I am in a male shell. It being an ordinary male shell, it has ordinary male sell sex organs. Hey fun is fun I suppose, and I suppose it is not the end of the world to be a lesbian that has a super deluxe full function genuine response male sex organ instead of a dildo on a harness.
I'd be in seventh heaven if the wife were to say to me 'you can't keep wearing those clothes and perfume at the same time. lets' at least get you looking correctly when you go outside, just so long as I get to have proper hetero male sex with you when I feel like it'. Yeah, I'd love to hear that. It would be a cool trade. I could be female all day and when I was at home, I could let her play with the gear if she felt like it.
I want to look like a female correctly. My idea of a perfect day is turning down a man making a pass at me. No I don't want a man, I just want to be that good looking ie that correctly female looking. I don't mind looking like someone's grand mother. I think 'hot' is 20 years too late for me

I want the stupid foot killing high heels I suppose some times, and the ability to wear a skirt and look awesome. I want to browse in a jewellery store, and not look like a husband shopping for her. I want to be able to look at clothing and ask a sales person, does this come in yellow? Of be able to try on shoes and ask, they are a bit tight, do you have anything in my size?
I live for 'can I help you miss?'. I don't today see that in sight though

I have heard a friend's experiences of going the full journey. Man I can NOT picture affording laser hair removal.
Might be nice to not need to shave though. It seems to grow back so fast I can almost see it doing it.
But I often shave just so I can sit here and not feel it on my legs. Which is enough most days I guess.
It's not like I need to fret over not shaving for a day. I mean, no one will be seeing my legs most of the year.
This coming summer though, I WILL be finding shorts that are NOT long on the leg length and yelling to all 'old man's shorts'. I will master my sewing machine or else. I plan to buy shorts and adjust the legs damn it. I rather enjoyed walking around last summer with shaved legs in shorts. And this year the shorts will be shorter and more form fitting if I have to do it myself.
But I am not sure how much I can do with almost nothing to work with. I will need a wig or forget the process entirely. Soooo hot as hell day or not, a bra will be the least of my problems staying cool on a hot day. I also need to ->-bleeped-<- or get off the pot on buying a wig and finding out finally, will I look like a farce with one on or not? Because that in a nutshell is the dividing line. I will NOT walk down the street and be something to laugh at. NO one wants to get laughed at on a regular basis.
And if I walk to Tim Horton's just once as a female, it's all the way all the time or not at all. I am not planning to be a part time female.
I don't call it cross dressing. To me cross dressing is something MEN do for their own reasons. I might be in a male shell, but, I am not a man, and I refuse to be labelled one in any fashion.

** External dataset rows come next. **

Relaxed structures: YScIn2N4

One point defect at a time was put into YScIn2N4: Y vacancy; Sc-on-Y antisite; O interstitial. The perfect cell has 32 atoms. Its lattice was held, and the atoms relaxed.

YScIn2N4 (Cmmm), relaxed in r2SCAN:
{"group": "Cmmm", "cell": {"a": 6.617, "b": 9.39, "c": 3.308}, "sites": [["In", "4e", 0.25, 0.25, 0], ["N", "4g", 0.239, 0, 0], ["N", "4j", 0, 0.2436, 0.5], ["Sc", "2d", 0, 0, 0.5], ["Y", "2c", 0, 0.5, 0.5]]}

YScIn2N4 (Cmmm), relaxed in r2SCAN+D3(BJ)-ATM:
{"group": "Cmmm", "cell": {"a": 6.602, "b": 9.366, "c": 3.3}, "sites": [["In", "4e", 0.25, 0.25, 0], ["N", "4g", 0.239, 0, 0], ["N", "4j", 0, 0.2436, 0.5], ["Sc", "2d", 0, 0, 0.5], ["Y", "2c", 0, 0.5, 0.5]]}

A neutral Y vacancy in YScIn2N4 (Cmmm), 32-atom cell, relaxed in r2SCAN:
{"group": "Immm", "cell": {"a": 6.617, "b": 9.39, "c": 13.233}, "sites": [["In", "16o", 0.2451, 0.2583, 0.122], ["N", "4g", 0, 0.2323, 0], ["N", "4h", 0, 0.2416, 0.5], ["N", "8l", 0, 0.2453, 0.2471], ["N", "8m", 0.2217, 0, 0.3676], ["N", "8m", 0.2418, 0, 0.1238], ["Sc", "2a", 0, 0, 0], ["Sc", "2c", 0, 0, 0.5], ["Sc", "4i", 0, 0, 0.2467], ["Y", "2b", 0, 0.5, 0.5], ["Y", "4j", 0, 0.5, 0.2422]]}

A neutral Y vacancy in YScIn2N4 (Cmmm), 32-atom cell, relaxed in PBEsol:
{"group": "Immm", "cell": {"a": 6.585, "b": 9.357, "c": 13.17}, "sites": [["In", "16o", 0.2455, 0.258, 0.3778], ["N", "4g", 0, 0.2415, 0], ["N", "4h", 0, 0.232, 0.5], ["N", "8l", 0, 0.2452, 0.2526], ["N", "8m", 0.2212, 0, 0.1326], ["N", "8m", 0.2417, 0, 0.3762], ["Sc", "2a", 0, 0, 0], ["Sc", "2c", 0, 0, 0.5], ["Sc", "4i", 0, 0, 0.2533], ["Y", "2d", 0, 0.5, 0], ["Y", "4j", 0, 0.5, 0.258]]}

A neutral Y vacancy in YScIn2N4 (Cmmm), 32-atom cell, relaxed in r2SCAN+D3(BJ)-ATM:
{"group": "Immm", "cell": {"a": 6.602, "b": 9.366, "c": 13.201}, "sites": [["In", "16o", 0.2451, 0.2582, 0.122], ["N", "4g", 0, 0.2325, 0], ["N", "4h", 0, 0.2418, 0.5], ["N", "8l", 0, 0.2451, 0.2473], ["N", "8m", 0.2221, 0, 0.3679], ["N", "8m", 0.2416, 0, 0.1239], ["Sc", "2a", 0, 0, 0], ["Sc", "2c", 0, 0, 0.5], ["Sc", "4i", 0, 0, 0.2469], ["Y", "2b", 0, 0.5, 0.5], ["Y", "4j", 0, 0.5, 0.2421]]}

A neutral Sc-on-Y antisite in YScIn2N4 (Cmmm), 32-atom cell, relaxed in r2SCAN:
{"group": "Immm", "cell": {"a": 6.617, "b": 9.39, "c": 13.233}, "sites": [["In", "16o", 0.249, 0.2519, 0.1242], ["N", "4g", 0, 0.2517, 0], ["N", "4h", 0, 0.2438, 0.5], ["N", "8l", 0, 0.2426, 0.2511], ["N", "8m", 0.237, 0, 0.1251], ["N", "8m", 0.2472, 0, 0.379], ["Sc", "2a", 0, 0, 0], ["Sc", "2c", 0, 0, 0.5], ["Sc", "2d", 0, 0.5, 0], ["Sc", "4i", 0, 0, 0.2486], ["Y", "2b", 0, 0.5, 0.5], ["Y", "4j", 0, 0.5, 0.2478]]}

A neutral Sc-on-Y antisite in YScIn2N4 (Cmmm), 32-atom cell, relaxed in PBEsol:
{"group": "Immm", "cell": {"a": 6.585, "b": 9.357, "c": 13.17}, "sites": [["In", "16o", 0.249, 0.2516, 0.3757], ["N", "4g", 0, 0.2437, 0], ["N", "4h", 0, 0.2516, 0.5], ["N", "8l", 0, 0.2425, 0.2489], ["N", "8m", 0.2368, 0, 0.3749], ["N", "8m", 0.2471, 0, 0.1209], ["Sc", "2a", 0, 0, 0], ["Sc", "2b", 0, 0.5, 0.5], ["Sc", "2c", 0, 0, 0.5], ["Sc", "4i", 0, 0, 0.2511], ["Y", "2d", 0, 0.5, 0], ["Y", "4j", 0, 0.5, 0.2524]]}

A neutral Sc-on-Y antisite in YScIn2N4 (Cmmm), 32-atom cell, relaxed in r2SCAN+D3(BJ)-ATM:
{"group": "Immm", "cell": {"a": 6.602, "b": 9.366, "c": 13.201}, "sites": [["In", "16o", 0.249, 0.2518, 0.1242], ["N", "4g", 0, 0.2517, 0], ["N", "4h", 0, 0.2438, 0.5], ["N", "8l", 0, 0.2426, 0.2511], ["N", "8m", 0.2369, 0, 0.1251], ["N", "8m", 0.2471, 0, 0.379], ["Sc", "2a", 0, 0, 0], ["Sc", "2c", 0, 0, 0.5], ["Sc", "2d", 0, 0.5, 0], ["Sc", "4i", 0, 0, 0.2488], ["Y", "2b", 0, 0.5, 0.5], ["Y", "4j", 0, 0.5, 0.2478]]}

A neutral O interstitial in YScIn2N4 (Cmmm), 32-atom cell, relaxed in r2SCAN:
33
Lattice="-6.6172 0 0 3.3086 -4.6951 6.6165 3.3086 4.6951 6.6165" pbc="T T T"
Y -3.055 0.05 1.493
Sc 0.159 0.025 1.677
O -4.628 -0.561 2.866
N -1.58 0.005 3.271
N 1.298 0.491 3.567
Y -3.357 0.01 4.848
N -3.264 -2.408 4.894
N 0.078 -2.266 4.879
N -3.232 2.425 4.945
Sc -0.106 0.008 5.044
N -0.017 2.328 4.988
In 1.723 -2.321 6.545
In 1.706 2.322 6.547
N -1.655 -4.636 6.572
In -1.624 -2.345 6.563
N -1.622 -0.017 6.577
N 1.59 -0.017 6.599
In -1.615 2.38 6.609
N 3.323 -2.392 8.189
N 0.064 -2.287 8.213
Sc 0.077 0.01 8.222
Y 3.311 -0.009 8.182
N 0.089 2.245 8.191
N 3.357 2.406 8.225
In -1.523 -2.179 9.842
In 1.753 -2.356 9.899
N -1.543 -0.039 9.874
N 1.63 0 9.885
In -1.603 2.099 9.895
In 1.693 2.363 9.864
Y 3.329 -0.019 11.525
Sc 0.091 -0.012 11.596
N 5.154 0.001 13.148

A neutral O interstitial in YScIn2N4 (Cmmm), 32-atom cell, relaxed in PBEsol:
33
Lattice="-6.5853 0 0 3.2927 -4.6785 6.5851 3.2927 4.6785 6.5851" pbc="T T T"
Y -3.033 0.055 1.485
Sc 0.161 0.024 1.663
O -4.613 -0.548 2.844
N -1.573 0.004 3.258
N 1.288 0.484 3.556
Y -3.341 0.01 4.826
N -3.249 -2.397 4.869
N 0.082 -2.254 4.853
N -3.211 2.416 4.921
Sc -0.11 0.006 5.026
N -0.012 2.314 4.963
N -1.646 -4.618 6.536
In -1.614 -2.337 6.529
In 1.715 -2.311 6.513
N -1.619 -0.016 6.549
In 1.699 2.311 6.515
N 1.577 -0.015 6.574
In -1.606 2.375 6.579
Y 3.291 -0.009 8.145
N 3.307 -2.388 8.151
N 0.066 -2.277 8.172
Sc 0.072 0.011 8.187
N 0.081 2.242 8.155
N 3.338 2.401 8.185
In -1.515 -2.173 9.794
N -1.534 -0.042 9.827
N 1.62 0.001 9.84
In -1.598 2.088 9.848
In 1.684 2.356 9.817
In 1.747 -2.35 9.852
Sc 0.094 -0.014 11.537
Y 3.318 -0.023 11.469
N 5.136 -0.003 13.085

A neutral O interstitial in YScIn2N4 (Cmmm), 32-atom cell, relaxed in r2SCAN+D3(BJ)-ATM:
33
Lattice="-6.6017 0 0 3.3009 -4.683 6.6007 3.3009 4.683 6.6007" pbc="T T T"
Y -3.049 0.051 1.489
Sc 0.158 0.024 1.672
O -4.617 -0.563 2.859
N -1.576 0.005 3.264
N 1.296 0.489 3.558
Y -3.35 0.01 4.836
N -3.256 -2.401 4.883
N 0.078 -2.26 4.868
N -3.224 2.419 4.932
Sc -0.106 0.008 5.032
N -0.014 2.321 4.974
In -1.62 -2.338 6.547
In 1.719 -2.315 6.529
In 1.703 2.316 6.531
N -1.651 -4.625 6.557
N -1.618 -0.016 6.563
N 1.586 -0.017 6.583
In -1.611 2.374 6.594
N 3.316 -2.385 8.17
N 0.064 -2.28 8.193
Sc 0.075 0.01 8.202
Y 3.301 -0.008 8.164
N 0.088 2.24 8.171
N 3.347 2.4 8.206
In -1.521 -2.173 9.819
In 1.689 2.357 9.84
In 1.748 -2.35 9.875
N -1.538 -0.038 9.851
N 1.625 0 9.862
In -1.601 2.093 9.872
Y 3.322 -0.019 11.498
Sc 0.092 -0.012 11.566
N 5.143 0.001 13.117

But I can't forsee any day when I will be in a position where I can say 'go ahead doc, time I got this penis and these testicles removed'. But that is also likely me speaking from a lack of knowledge in some cases. That, and I can't think of a day when the wife will not want sex the way our marriage started out having it. And I can respect her needs there.

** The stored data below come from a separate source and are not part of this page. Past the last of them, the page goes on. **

Relaxed structures from a DFT study of these cases:
- the Ti-B pair (Ti on Al's site and interstitial B) in Al (Fm-3m); 108-site supercell
- Ti on Al's site in Al (Fm-3m); 108-site supercell
- interstitial B in Al (Fm-3m); 108-site supercell

They can include metastable forms, forms that only their symmetry keeps from distorting, and reference structures, such as a clean host or a free molecule. Many lattices were held, and may come from another functional. Learned potentials proposed many of the starting structures, and made any amorphous part.

A supercell with Ti in place of Al and interstitial B (107 Al, 1 B and 1 Ti atoms), relaxed in r2SCAN:
109
Lattice="0 0 11.9621 11.9621 0 0 0 11.9621 0" pbc="T T T"
Al 0.032 0 0.017
Al 3.956 0 0.017
Al 1.994 1.996 0.004
Al 5.969 2.006 0.038
Al 9.981 2.006 0.038
Al 0.007 3.994 0.002
Al 3.98 3.994 0.002
Al 7.975 4.019 0.017
Al 1.994 5.981 0.003
Al 5.979 5.981 0.004
Al 9.971 5.981 0.004
Al 7.975 7.943 0.017
Al 0.007 7.968 0.002
Al 3.98 7.968 0.002
Al 1.994 9.966 0.004
Al 5.969 9.956 0.038
Al 9.981 9.956 0.038
Al 1.994 0 2.004
Al 5.992 0 1.995
Al 9.958 0 1.995
Al 0.008 1.993 1.994
Al 3.98 1.993 1.994
Al 7.975 1.983 1.995
Al 1.994 3.991 2.001
Al 5.982 3.995 1.994
Al 9.967 3.995 1.994
Al 0.004 5.981 2.001
Al 3.983 5.981 2.001
Al 7.975 5.981 2.004
Al 1.994 7.971 2.001
Al 5.982 7.967 1.994
Al 9.967 7.967 1.994
Al 0.008 9.97 1.994
Al 3.98 9.97 1.994
Al 7.975 9.979 1.995
Al 0.017 0 3.985
Al 3.97 0 3.985
Al 7.975 0 4.023
Al 1.994 1.999 3.992
Al 5.982 1.993 3.992
Al 9.967 1.993 3.992
Al 0.004 3.991 3.988
Al 3.984 3.991 3.988
Al 7.975 4.005 3.985
Al 1.994 5.981 3.988
Al 5.976 5.981 3.992
Al 9.974 5.981 3.992
Al 0.004 7.971 3.988
Al 3.984 7.971 3.988
Al 7.975 7.958 3.985
Al 1.994 9.963 3.992
Al 5.982 9.969 3.992
Al 9.967 9.969 3.992
Al 1.994 0 5.976
Al 5.943 0 5.968
Al 10.007 0 5.968
Al 0.018 2.002 5.97
Al 3.969 2.002 5.97
Al 7.975 2.032 5.968
Al 1.994 3.991 5.979
Al 5.972 4.005 5.97
Al 9.977 4.005 5.97
Al 0.003 5.981 5.979
Al 3.984 5.981 5.979
Al 7.975 5.981 5.976
Al 1.994 7.971 5.979
Al 5.972 7.957 5.97
Al 9.977 7.957 5.97
Al 7.975 9.93 5.968
Al 0.018 9.96 5.97
Al 3.969 9.96 5.97
Al 7.975 0 7.718
Al 0.013 0 7.961
Al 3.974 0 7.961
Al 1.994 1.998 7.974
Al 5.951 2.024 7.951
Al 9.998 2.024 7.951
Al 0.009 3.996 7.971
Al 3.978 3.996 7.971
Al 7.975 4.001 7.961
Al 1.994 5.981 7.97
Al 5.977 5.981 7.974
Al 9.973 5.981 7.974
Al 0.009 7.966 7.971
Al 3.978 7.966 7.971
Al 7.975 7.961 7.961
Al 5.951 9.938 7.951
Al 9.998 9.938 7.951
Al 1.994 9.964 7.974
B 7.975 0 9.768
Al 1.994 0 9.973
Al 5.855 0 10.007
Al 10.094 0 10.007
Al 0.007 2 9.975
Al 3.98 2 9.975
Al 7.975 2.119 10.007
Al 1.994 3.999 9.97
Al 5.975 3.994 9.975
Al 9.974 3.994 9.975
Al 0.011 5.981 9.97
Al 3.976 5.981 9.97
Al 7.975 5.981 9.973
Al 1.994 7.963 9.97
Al 5.975 7.968 9.975
Al 9.974 7.968 9.975
Al 7.975 9.843 10.007
Al 0.007 9.963 9.975
Al 3.98 9.963 9.975
Ti 7.975 0 11.945

A supercell with Ti in place of Al and interstitial B (107 Al, 1 B and 1 Ti atoms), relaxed in r2SCAN:
109
Lattice="0 0 11.9621 11.9621 0 0 0 11.9621 0" pbc="T T T"
Al 1.99 1.99 0.007
Al 5.98 1.99 0.011
Al 0.041 4.029 0.033
Al 3.98 3.992 0.002
Al 7.939 4.03 0.036
Al 2.004 5.992 0.003
Al 5.974 5.995 0.004
Al 9.965 5.977 0.007
Al 0.005 7.967 0.002
Al 3.995 7.982 0.002
Al 2.008 9.961 0.004
Al 9.965 9.967 0.011
Al 0.043 11.926 0.036
Al 10.01 2.035 0.218
Al 6.011 0.002 1.964
Al 0.036 1.988 2.022
Al 3.992 1.988 1.993
Al 7.964 1.99 1.995
Al 2.006 3.995 2.008
Al 5.976 3.995 1.999
Al 9.962 4.024 2.022
Al 0.007 5.993 2.008
Al 3.985 5.99 1.997
Al 7.97 5.995 2.001
Al 2.003 7.973 1.997
Al 5.994 7.988 1.981
Al 9.963 7.979 1.993
Al 0.008 9.963 1.999
Al 4.001 9.981 1.981
Al 7.977 9.998 1.964
Al 2.008 11.958 2.001
Al 9.965 11.952 1.995
Al 7.978 0.003 4
Al 2.005 1.996 4
Al 5.981 1.988 3.983
Al 9.964 1.989 3.99
Al 0.005 3.993 4
Al 3.982 3.994 3.993
Al 7.972 3.992 3.995
Al 1.998 5.985 3.987
Al 5.978 5.99 3.989
Al 9.97 5.992 4
Al 0.007 7.97 3.993
Al 3.994 7.981 3.981
Al 7.973 7.982 3.98
Al 2.003 9.965 3.989
Al 5.994 9.981 3.974
Al 9.963 9.969 3.983
Al 0.005 11.96 3.995
Al 3.995 11.96 3.98
Al 0.004 1.995 5.984
Al 3.975 1.996 5.97
Al 7.968 1.99 5.985
Al 1.993 3.992 5.982
Al 5.967 3.995 5.969
Al 9.969 3.991 5.984
Al 0.004 5.98 5.982
Al 3.988 5.985 5.977
Al 7.972 5.992 5.97
Al 1.998 7.975 5.977
Al 5.978 7.973 5.972
Al 9.97 7.963 5.97
Al 0.007 9.955 5.969
Al 3.985 9.965 5.972
Al 7.97 9.961 5.967
Al 2.004 11.959 5.97
Al 5.974 11.958 5.967
Al 9.965 11.955 5.985
Al 5.952 1.988 7.939
Al 9.955 1.98 7.92
Al 7.941 4.029 7.933
Al 9.962 9.94 7.939
Al 0.041 11.929 7.933
Al 7.939 11.926 7.932
Al 1.99 1.995 7.971
Al 0.005 3.993 7.969
Al 3.975 3.993 7.969
Al 1.993 5.98 7.97
Al 5.967 5.993 7.967
Al 9.969 5.978 7.971
Al 0.005 7.962 7.969
Al 3.982 7.97 7.968
Al 7.972 7.967 7.97
Al 2.006 9.955 7.967
Al 5.976 9.963 7.967
Al 3.98 11.96 7.97
Al 7.757 2.035 9.927
Al 10.01 11.744 9.927
Al 0.055 1.98 9.982
Al 3.985 1.989 9.973
Al 1.99 3.991 9.968
Al 5.952 4.024 9.974
Al 9.955 4.042 9.982
Al 0.004 5.978 9.968
Al 3.975 5.992 9.966
Al 7.968 5.977 9.972
Al 2.005 7.963 9.966
Al 5.981 7.979 9.974
Al 9.964 7.972 9.973
Al 0.036 9.94 9.974
Al 3.992 9.969 9.974
Al 7.964 9.967 9.972
Al 1.99 11.955 9.972
Al 5.98 11.952 9.972
B 9.85 1.875 10.087
Ti 8.014 0.039 11.923
Al 3.975 0.003 11.959
Al 7.978 7.962 11.959
Al 6.011 9.998 11.96

A supercell with Ti in place of Al and interstitial B (107 Al, 1 B and 1 Ti atoms), relaxed in r2SCAN:
109
Lattice="0 0 11.9621 11.9621 0 0 0 11.9621 0" pbc="T T T"
Al 0.007 0 0.011
Ti 7.981 0 0.014
Al 1.967 2.023 0.035
Al 6.027 2.012 0.032
Al 9.959 1.986 0.003
Al 3.987 3.995 0.009
Al 7.983 4.01 0.004
Al 11.957 3.996 0.003
Al 5.985 5.981 0.001
Al 9.964 5.981 0.003
Al 3.987 7.967 0.009
Al 7.983 7.952 0.004
Al 11.957 7.966 0.003
Al 1.967 9.94 0.035
Al 6.027 9.95 0.032
Al 9.959 9.976 0.003
Al 3.979 0 0.131
Al 1.983 0 2.003
Al 6.005 0 1.994
Al 9.956 0 1.993
Al 3.991 1.999 1.993
Al 7.986 1.987 1.993
Al 11.952 1.99 1.995
Al 1.992 3.998 2.002
Al 5.994 3.992 1.994
Al 9.963 3.988 1.989
Al -0.001 5.981 1.999
Al 3.988 5.981 2.004
Al 7.977 5.981 1.993
Al 1.992 7.964 2.002
Al 5.994 7.97 1.994
Al 9.963 7.974 1.989
Al 3.991 9.963 1.993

The hardest part of a relationship comes when a person understands, it is not all about the person, you need to allow for the other individual too.
Pity is, if I was suddenly rich, my life likely would be a lot of moot.
My ideal world is a house out of town ie rural, tree surrounded, and this vision concealed so I could walk my property naked if I so wished, and have a wood working shop where I could spend my days in non gender specific bliss. I wouldn't need girls clothes or mens clothes or any clothes, and the shop would keep me out of my wife's hair and everyone would be happy.